Work to complete: Once you have read the listing, retype all of it exactly.

Dataset extract:
+ + +

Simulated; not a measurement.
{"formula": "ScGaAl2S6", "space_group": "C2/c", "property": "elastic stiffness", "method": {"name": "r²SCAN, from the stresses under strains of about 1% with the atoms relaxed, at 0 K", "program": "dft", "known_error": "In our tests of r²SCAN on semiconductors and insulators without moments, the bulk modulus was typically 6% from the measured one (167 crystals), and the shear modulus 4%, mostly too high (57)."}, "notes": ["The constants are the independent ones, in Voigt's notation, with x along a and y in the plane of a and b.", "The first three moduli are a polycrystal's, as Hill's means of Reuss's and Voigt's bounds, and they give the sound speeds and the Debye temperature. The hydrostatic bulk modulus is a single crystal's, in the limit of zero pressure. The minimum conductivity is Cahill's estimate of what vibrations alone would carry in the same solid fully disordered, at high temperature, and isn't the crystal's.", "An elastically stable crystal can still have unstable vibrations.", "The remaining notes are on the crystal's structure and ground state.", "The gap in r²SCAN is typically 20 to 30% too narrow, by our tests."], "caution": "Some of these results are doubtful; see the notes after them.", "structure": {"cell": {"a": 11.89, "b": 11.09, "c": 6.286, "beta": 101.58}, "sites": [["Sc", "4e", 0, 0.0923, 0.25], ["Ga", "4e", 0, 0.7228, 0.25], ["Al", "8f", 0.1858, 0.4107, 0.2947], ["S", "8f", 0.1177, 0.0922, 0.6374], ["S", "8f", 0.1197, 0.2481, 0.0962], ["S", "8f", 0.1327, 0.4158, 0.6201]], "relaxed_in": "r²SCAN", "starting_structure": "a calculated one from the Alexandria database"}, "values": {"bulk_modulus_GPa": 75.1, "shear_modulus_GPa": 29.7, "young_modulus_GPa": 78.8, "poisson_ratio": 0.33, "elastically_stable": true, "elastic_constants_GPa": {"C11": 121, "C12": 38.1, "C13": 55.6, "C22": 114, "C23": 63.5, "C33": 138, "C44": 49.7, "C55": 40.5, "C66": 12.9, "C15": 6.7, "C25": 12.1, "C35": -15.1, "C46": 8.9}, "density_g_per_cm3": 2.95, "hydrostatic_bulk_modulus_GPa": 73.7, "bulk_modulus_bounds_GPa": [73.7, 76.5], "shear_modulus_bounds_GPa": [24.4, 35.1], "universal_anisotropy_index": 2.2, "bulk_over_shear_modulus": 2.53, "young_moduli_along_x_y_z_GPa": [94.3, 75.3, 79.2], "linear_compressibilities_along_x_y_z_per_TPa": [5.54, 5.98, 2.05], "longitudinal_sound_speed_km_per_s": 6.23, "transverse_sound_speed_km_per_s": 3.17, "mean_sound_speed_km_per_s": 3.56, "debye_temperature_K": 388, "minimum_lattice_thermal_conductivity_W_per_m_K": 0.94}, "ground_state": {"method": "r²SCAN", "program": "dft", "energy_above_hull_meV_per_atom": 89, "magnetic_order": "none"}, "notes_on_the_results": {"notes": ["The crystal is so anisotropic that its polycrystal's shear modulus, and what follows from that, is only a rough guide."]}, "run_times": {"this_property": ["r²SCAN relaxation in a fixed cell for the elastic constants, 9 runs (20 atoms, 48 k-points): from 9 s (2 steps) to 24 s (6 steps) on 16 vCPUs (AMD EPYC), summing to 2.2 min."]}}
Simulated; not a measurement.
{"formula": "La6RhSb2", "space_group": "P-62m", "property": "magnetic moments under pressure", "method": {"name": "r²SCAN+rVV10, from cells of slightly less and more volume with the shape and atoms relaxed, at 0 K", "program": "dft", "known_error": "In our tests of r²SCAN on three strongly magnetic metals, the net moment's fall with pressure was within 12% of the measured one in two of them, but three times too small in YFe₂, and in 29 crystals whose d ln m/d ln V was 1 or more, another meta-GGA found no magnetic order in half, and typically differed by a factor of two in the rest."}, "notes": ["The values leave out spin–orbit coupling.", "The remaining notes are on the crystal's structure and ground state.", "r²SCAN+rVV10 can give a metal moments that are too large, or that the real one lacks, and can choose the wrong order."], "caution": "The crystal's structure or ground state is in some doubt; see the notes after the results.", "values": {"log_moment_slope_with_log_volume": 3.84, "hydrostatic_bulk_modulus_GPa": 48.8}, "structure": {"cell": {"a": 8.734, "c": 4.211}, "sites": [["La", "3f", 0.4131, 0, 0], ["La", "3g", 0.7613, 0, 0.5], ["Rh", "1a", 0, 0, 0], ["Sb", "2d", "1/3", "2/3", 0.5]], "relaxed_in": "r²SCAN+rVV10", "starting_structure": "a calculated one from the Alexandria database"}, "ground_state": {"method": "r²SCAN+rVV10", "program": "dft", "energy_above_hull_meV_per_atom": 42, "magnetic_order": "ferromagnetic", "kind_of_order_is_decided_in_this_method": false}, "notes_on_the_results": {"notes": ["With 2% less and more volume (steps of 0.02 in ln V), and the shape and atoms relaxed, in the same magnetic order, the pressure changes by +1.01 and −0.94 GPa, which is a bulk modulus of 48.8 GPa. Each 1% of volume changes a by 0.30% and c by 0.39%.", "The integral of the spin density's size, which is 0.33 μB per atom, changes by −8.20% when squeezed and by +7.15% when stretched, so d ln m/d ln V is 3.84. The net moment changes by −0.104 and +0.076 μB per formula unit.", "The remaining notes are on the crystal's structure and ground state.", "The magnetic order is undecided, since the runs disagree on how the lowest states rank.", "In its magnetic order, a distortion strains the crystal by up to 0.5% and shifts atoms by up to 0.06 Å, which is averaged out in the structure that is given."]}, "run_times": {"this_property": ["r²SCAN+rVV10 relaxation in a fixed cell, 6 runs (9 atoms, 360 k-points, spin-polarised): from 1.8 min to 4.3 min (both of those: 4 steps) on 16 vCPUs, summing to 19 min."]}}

+ + +

Response box:
Simulated; not a measurement.
{"formula": "ScGaAl2S6", "space_group": "C2/c", "property": "elastic stiffness", "method": {"name": "r²SCAN, from the stresses under strains of about 1% with the atoms relaxed, at 0 K", "program": "dft", "known_error": "In our tests of r²SCAN on semiconductors and insulators without moments, the bulk modulus was typically 6% from the measured one (167 crystals), and the shear modulus 4%, mostly too high (57)."}, "notes": ["The constants are the independent ones, in Voigt's notation, with x along a and y in the plane of a and b.", "The first three moduli are a polycrystal's, as Hill's means of Reuss's and Voigt's bounds, and they give the sound speeds and the Debye temperature. The hydrostatic bulk modulus is a single crystal's, in the limit of zero pressure. The minimum conductivity is Cahill's estimate of what vibrations alone would carry in the same solid fully disordered, at high temperature, and isn't the crystal's.", "An elastically stable crystal can still have unstable vibrations.", "The remaining notes are on the crystal's structure and ground state.", "The gap in r²SCAN is typically 20 to 30% too narrow, by our tests."], "caution": "Some of these results are doubtful; see the notes after them.", "structure": {"cell": {"a": 11.89, "b": 11.09, "c": 6.286, "beta": 101.58}, "sites": [["Sc", "4e", 0, 0.0923, 0.25], ["Ga", "4e", 0, 0.7228, 0.25], ["Al", "8f", 0.1858, 0.4107, 0.2947], ["S", "8f", 0.1177, 0.0922, 0.6374], ["S", "8f", 0.1197, 0.2481, 0.0962], ["S", "8f", 0.1327, 0.4158, 0.6201]], "relaxed_in": "r²SCAN", "starting_structure": "a calculated one from the Alexandria database"}, "values": {"bulk_modulus_GPa": 75.1, "shear_modulus_GPa": 29.7, "young_modulus_GPa": 78.8, "poisson_ratio": 0.33, "elastically_stable": true, "elastic_constants_GPa": {"C11": 121, "C12": 38.1, "C13": 55.6, "C22": 114, "C23": 63.5, "C33": 138, "C44": 49.7, "C55": 40.5, "C66": 12.9, "C15": 6.7, "C25": 12.1, "C35": -15.1, "C46": 8.9}, "density_g_per_cm3": 2.95, "hydrostatic_bulk_modulus_GPa": 73.7, "bulk_modulus_bounds_GPa": [73.7, 76.5], "shear_modulus_bounds_GPa": [24.4, 35.1], "universal_anisotropy_index": 2.2, "bulk_over_shear_modulus": 2.53, "young_moduli_along_x_y_z_GPa": [94.3, 75.3, 79.2], "linear_compressibilities_along_x_y_z_per_TPa": [5.54, 5.98, 2.05], "longitudinal_sound_speed_km_per_s": 6.23, "transverse_sound_speed_km_per_s": 3.17, "mean_sound_speed_km_per_s": 3.56, "debye_temperature_K": 388, "minimum_lattice_thermal_conductivity_W_per_m_K": 0.94}, "ground_state": {"method": "r²SCAN", "program": "dft", "energy_above_hull_meV_per_atom": 89, "magnetic_order": "none"}, "notes_on_the_results": {"notes": ["The crystal is so anisotropic that its polycrystal's shear modulus, and what follows from that, is only a rough guide."]}, "run_times": {"this_property": ["r²SCAN relaxation in a fixed cell for the elastic constants, 9 runs (20 atoms, 48 k-points): from 9 s (2 steps) to 24 s (6 steps) on 16 vCPUs (AMD EPYC), summing to 2.2 min."]}}
Simulated; not a measurement.
{"formula": "La6RhSb2", "space_group": "P-62m", "property": "magnetic moments under pressure", "method": {"name": "r²SCAN+rVV10, from cells of slightly less and more volume with the shape and atoms relaxed, at 0 K", "program": "dft", "known_error": "In our tests of r²SCAN on three strongly magnetic metals, the net moment's fall with pressure was within 12% of the measured one in two of them, but three times too small in YFe₂, and in 29 crystals whose d ln m/d ln V was 1 or more, another meta-GGA found no magnetic order in half, and typically differed by a factor of two in the rest."}, "notes": ["The values leave out spin–orbit coupling.", "The remaining notes are on the crystal's structure and ground state.", "r²SCAN+rVV10 can give a metal moments that are too large, or that the real one lacks, and can choose the wrong order."], "caution": "The crystal's structure or ground state is in some doubt; see the notes after the results.", "values": {"log_moment_slope_with_log_volume": 3.84, "hydrostatic_bulk_modulus_GPa": 48.8}, "structure": {"cell": {"a": 8.734, "c": 4.211}, "sites": [["La", "3f", 0.4131, 0, 0], ["La", "3g", 0.7613, 0, 0.5], ["Rh", "1a", 0, 0, 0], ["Sb", "2d", "1/3", "2/3", 0.5]], "relaxed_in": "r²SCAN+rVV10", "starting_structure": "a calculated one from the Alexandria database"}, "ground_state": {"method": "r²SCAN+rVV10", "program": "dft", "energy_above_hull_meV_per_atom": 42, "magnetic_order": "ferromagnetic", "kind_of_order_is_decided_in_this_method": false}, "notes_on_the_results": {"notes": ["With 2% less and more volume (steps of 0.02 in ln V), and the shape and atoms relaxed, in the same magnetic order, the pressure changes by +1.01 and −0.94 GPa, which is a bulk modulus of 48.8 GPa. Each 1% of volume changes a by 0.30% and c by 0.39%.", "The integral of the spin density's size, which is 0.33 μB per atom, changes by −8.20% when squeezed and by +7.15% when stretched, so d ln m/d ln V is 3.84. The net moment changes by −0.104 and +0.076 μB per formula unit.", "The remaining notes are on the crystal's structure and ground state.", "The magnetic order is undecided, since the runs disagree on how the lowest states rank.", "In its magnetic order, a distortion strains the crystal by up to 0.5% and shifts atoms by up to 0.06 Å, which is averaged out in the structure that is given."]}, "run_times": {"this_property": ["r²SCAN+rVV10 relaxation in a fixed cell, 6 runs (9 atoms, 360 k-points, spin-polarised): from 1.8 min to 4.3 min (both of those: 4 steps) on 16 vCPUs, summing to 19 min."]}}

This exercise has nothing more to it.